BRIEF ::
In the listing below, find the line containing "WRu2Cu (P4/mmm), at". Write out that line and every line after it to the end, exactly and only those.

DATASET ::
Calculated properties

WRu2Cu (P4/mmm), at the lattice parameters of WPt2Cu; r²SCAN (remark: doubtful); mean Fermi velocity: 3.608 10⁵ m/s
TiZrGe (I4/mmm); HSE12+SOC; density of states within about 0.2 eV of the Fermi level: 0.467 states/eV per atom
YAsO2F2 (P-4m2); HSE (remark: doubtful: it includes the strain energy of another functional's geometry); formation energy: -2.54 eV/atom
KLi2AsS4 (I-42m); DFT-LDA; volume: 20.7 Å³/atom
Hg3Zn2Te5 (I-4m2), +2.4% uniaxial deformation along [001], cell otherwise fixed; Stillinger-Weber (force field); lowest optical phonon at the zone centre (negative if imaginary): 31.67 cm⁻¹
Zr3Co4Ge4 (Immm), -2.4% biaxial strain parallel to (001), zero out-of-plane strain; DFT-LDA; density of states within about 0.4 eV of the Fermi level: 0.698 states/eV per atom
AuIn2 (Fm-3m), +1.6% uniaxial strain along [111]; PBEsol+SOC (remark: without LO-TO splitting); highest zone-center phonon frequency: 123 cm-1
AgCu5 (P4/mmm); r2SCAN+SOC; computed band gap: 0.00 eV
MoPt2-type VNi2, -1.6% biaxial strain parallel to (010); r²SCAN; lattice constant a: 2.463 Å; lattice constant b: 3.608 Å; lattice constant c: 7.416 Å; density: 8.485 g/cm³; mean distance to the nearest neighbour: 2.454 Å; shortest distance from Ni to its first shell of neighbours: 2.454 Å; vs experiment: VNi2 (Immm): a = 2.559, b = 3.549, c = 7.641 Å (diffraction, on the paper's own axes)
Mo3SSe4Te (Cm), -3.6% biaxial strain parallel to (100), zero out-of-plane strain; rVV10; computed band gap: 0.73 eV
Ni2AlGa (P4/mmm), on the lattice of Pd2AlGa; r²SCAN; density of states within about 0.2 eV of the Fermi level: 0.500 states/eV per atom; mean Fermi velocity: 6.141 10⁵ m/s; largest spin moment on one atom: 0.000 μB
Nb3Mo (Fm-3m); GGA-PBEsol; phonon-limited resistivity at 300 K: 9.4 μΩ cm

ANSWER TO THE PROBLEM ::
WRu2Cu (P4/mmm), at the lattice parameters of WPt2Cu; r²SCAN (remark: doubtful); mean Fermi velocity: 3.608 10⁵ m/s
TiZrGe (I4/mmm); HSE12+SOC; density of states within about 0.2 eV of the Fermi level: 0.467 states/eV per atom
YAsO2F2 (P-4m2); HSE (remark: doubtful: it includes the strain energy of another functional's geometry); formation energy: -2.54 eV/atom
KLi2AsS4 (I-42m); DFT-LDA; volume: 20.7 Å³/atom
Hg3Zn2Te5 (I-4m2), +2.4% uniaxial deformation along [001], cell otherwise fixed; Stillinger-Weber (force field); lowest optical phonon at the zone centre (negative if imaginary): 31.67 cm⁻¹
Zr3Co4Ge4 (Immm), -2.4% biaxial strain parallel to (001), zero out-of-plane strain; DFT-LDA; density of states within about 0.4 eV of the Fermi level: 0.698 states/eV per atom
AuIn2 (Fm-3m), +1.6% uniaxial strain along [111]; PBEsol+SOC (remark: without LO-TO splitting); highest zone-center phonon frequency: 123 cm-1
AgCu5 (P4/mmm); r2SCAN+SOC; computed band gap: 0.00 eV
MoPt2-type VNi2, -1.6% biaxial strain parallel to (010); r²SCAN; lattice constant a: 2.463 Å; lattice constant b: 3.608 Å; lattice constant c: 7.416 Å; density: 8.485 g/cm³; mean distance to the nearest neighbour: 2.454 Å; shortest distance from Ni to its first shell of neighbours: 2.454 Å; vs experiment: VNi2 (Immm): a = 2.559, b = 3.549, c = 7.641 Å (diffraction, on the paper's own axes)
Mo3SSe4Te (Cm), -3.6% biaxial strain parallel to (100), zero out-of-plane strain; rVV10; computed band gap: 0.73 eV
Ni2AlGa (P4/mmm), on the lattice of Pd2AlGa; r²SCAN; density of states within about 0.2 eV of the Fermi level: 0.500 states/eV per atom; mean Fermi velocity: 6.141 10⁵ m/s; largest spin moment on one atom: 0.000 μB
Nb3Mo (Fm-3m); GGA-PBEsol; phonon-limited resistivity at 300 K: 9.4 μΩ cm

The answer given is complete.